## Selected extract
I. Introduction: A Shifting Legal Landscape in the EU
In recent years, the European Union has significantly expanded its regulatory framework on due diligence obligations, especially in the context of supply chain integrity. The enactment of specific regulations in fields of sustainability, resilience, cybersecurity and corporate governance among others, exemplify this trend. This broader legal context underscores the EU’s commitment to embedding due diligence into corporate structures.
However, due diligence is not a uniform concept across all areas of law. In the data protection sphere, the General Data Protection Regulation (GDPR) imposes distinct and stringent obligations that require businesses to carefully manage and oversee data processing activities performed by third-party service providers. The Spanish data protection regime—shaped by both the GDPR, the local data protection law (LOPDGDD) and the national supervisory authority, the Agencia Española de Protección de Datos (AEPD)—offers a compelling illustration of how due diligence has become a cornerstone of compliance in this domain.
II. Due Diligence in Data Protection under Spanish Law and practice
Under the GDPR, when a data controller engages a processor, the controller retains ultimate responsibility for ensuring that data processing is lawful, secure, and transparent. The Spanish approach, firmly aligned with the GDPR, emphasizes that controllers must undertake comprehensive due diligence of their service providers. This includes assessing whether processors have implemented appropriate technical and organizational measures, such as secure data processing protocols and robust internal controls.
Key areas for scrutiny usually include:
- Verifying the appointment of a Data Protection Officer (DPO) when required.
- Reviewing processors’ records of processing activities.
- Ensuring the existence of strong security measures, including certifications and staff training.

## Work instructions
According to the text on due diligence in data protection, who retains ultimate responsibility for ensuring that data processing is lawful, secure, and transparent when a processor is engaged under the GDPR?

## Data block
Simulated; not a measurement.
{"formula": "SrNb6O16", "space_group": "Amm2", "property": "vacancy", "of": {"defect": "O vacancy", "site": ["O", "4d", 0, 0.1861, 0.5863], "charge": 0}, "method": {"name": "r²SCAN supercell, relaxed in a fixed cell", "program": "dft", "known_error": "In 25 pure metals the vacancy's energy was 0.3 eV from the measured one on average and up to 1.1 eV off, and O's in twelve oxides 0.8 eV and up to 1.9; no alloy or metallic compound was checked, and of magnetic compounds only two oxides, whose O vacancies were 0.3 and 0.9 eV too high."}, "notes": ["It is in a supercell of 92 atoms that repeats every 10.4 Å.", "In the compound the chemical potential of O is at most its element's, and wherever it is lower, the vacancy costs less by as much.", "This functional tends to spread electrons that may really be localised, with a distortion and a deep level, and no starting structure was made to localise one.", "Only the neutral defect was calculated, though in a crystal with a gap a charged one may cost less.", "An element's sites are numbered in the order in which the structure lists them.", "The remaining notes are on the crystal's structure and ground state.", "The gap in r²SCAN is typically 20 to 30% too narrow, by our tests."], "caution": "Some of these results are doubtful; see the notes after them.", "structure": {"cell": {"a": 3.862, "b": 10.36, "c": 14.839}, "sites": [["Sr", "2a", 0, 0, -0.0004], ["Nb", "2b", 0.5, 0, 0.1915], ["Nb", "2b", 0.5, 0, 0.4052], ["Nb", "4e", 0.5, 0.1817, 0.8369], ["Nb", "4e", 0.5, 0.1869, 0.5837], ["O", "2a", 0, 0, 0.1748], ["O", "2a", 0, 0, 0.396], ["O", "2b", 0.5, 0, 0.5417], ["O", "2b", 0.5, 0, 0.8864], ["O", "4d", 0, 0.1716, 0.8601], ["O", "4d", 0, 0.1861, 0.5863], ["O", "4e", 0.5, 0.1242, 0.288], ["O", "4e", 0.5, 0.1277, 0.0845], ["O", "4e", 0.5, 0.1483, 0.7145], ["O", "4e", 0.5, 0.1926, 0.4452]], "relaxed_in": "r²SCAN", "starting_structure": "a calculated one from the Materials Project"}, "values": {"formation_energy_with_its_atom_put_in_its_element_eV": 3.6, "the_same_with_no_atom_moved_eV": 6.02, "element_as": "O₂ molecules", "change_of_net_moment_muB": 0.0}, "ground_state": {"method": "r²SCAN", "program": "dft", "energy_above_hull_meV_per_atom": 19, "magnetic_order": "none"}, "notes_on_the_results": {"notes": ["Another defect let the crystal relax to a form that is 4 meV per atom lower, so the crystal is unstable at 0 K, and these numbers are for the undistorted form.", "Of the sites that DFT relaxed, the cheapest is O6.", "Relaxing moves the nearest atoms: 2 Nb by 0.16 Å outwards on average. The distances that shorten by 0.4 Å or more, to under 3.6 Å, are 1 O–O from 3.86 to 3.29 Å and 1 O–O from 3.86 to 3.41 Å.", "The crystal's gap in r²SCAN is 2.19 eV, and the vacancy leaves 2.0 electrons in the conduction band or near it. Electrons or holes crowd the band of so small a cell, and an estimate of that, 0.39 eV, has been taken off the energy. Even so, the vacancy's energy can lie 0.5 eV from a lone one's.", "A learned potential (PET-OMat) finds the crystal itself ready to distort, which may be its own error, so DFT started from the undistorted crystal. Other minima weren't looked for, and one may be lower. Also relaxed: O7, 0.80 eV higher (its largest move is O's 1.26 Å, its shortest new contact is Nb–O at 2.09 Å and its highest filled level lies about 1.3 eV above the valence band); O5, 0.87 eV higher (its largest move is O's 0.30 Å, its shortest new contact is O–Sr at 3.09 Å and its highest filled level lies about 2.3 eV above the valence band); O2, 0.87 eV higher (its largest move is Nb's 0.18 Å and its highest filled level lies about 2.4 eV above the valence band); O1, 0.90 eV higher; O8, 0.99 eV higher; O9, 1.15 eV higher; O4, 1.27 eV higher; O10, 1.29 eV higher; O3, 1.70 eV higher."]}, "run_times": {"this_property": ["The learned potential PET-OMat, relaxations of a supercell with a vacancy (91 atoms, 10 defect positions): 3.2 min on 16 vCPUs (AMD EPYC).", "r²SCAN relaxation in a fixed cell, 14 runs (4 k-points): from 32 s (91 atoms, 7 steps) to 3.3 min (91 atoms, spin-polarised, 7 steps) on 16 vCPUs, summing to 14 min.", "r²SCAN single point, 22 runs (91 atoms): from 20 s (4 k-points) to 2.0 min (4 k-points, spin-polarised) on 16 vCPUs, summing to 16 min.", "r²SCAN single point, 2 runs (23 atoms): 9 s (16 k-points) and 27 s (108 k-points) on 4 vCPUs (AMD EPYC).", "Together these used 8.8 vCPU-hours.", "Its runs, timed or not, include those on the perfect crystal, but not any shared ones behind its element's energy."]}}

## Result for this exercise
The data controller.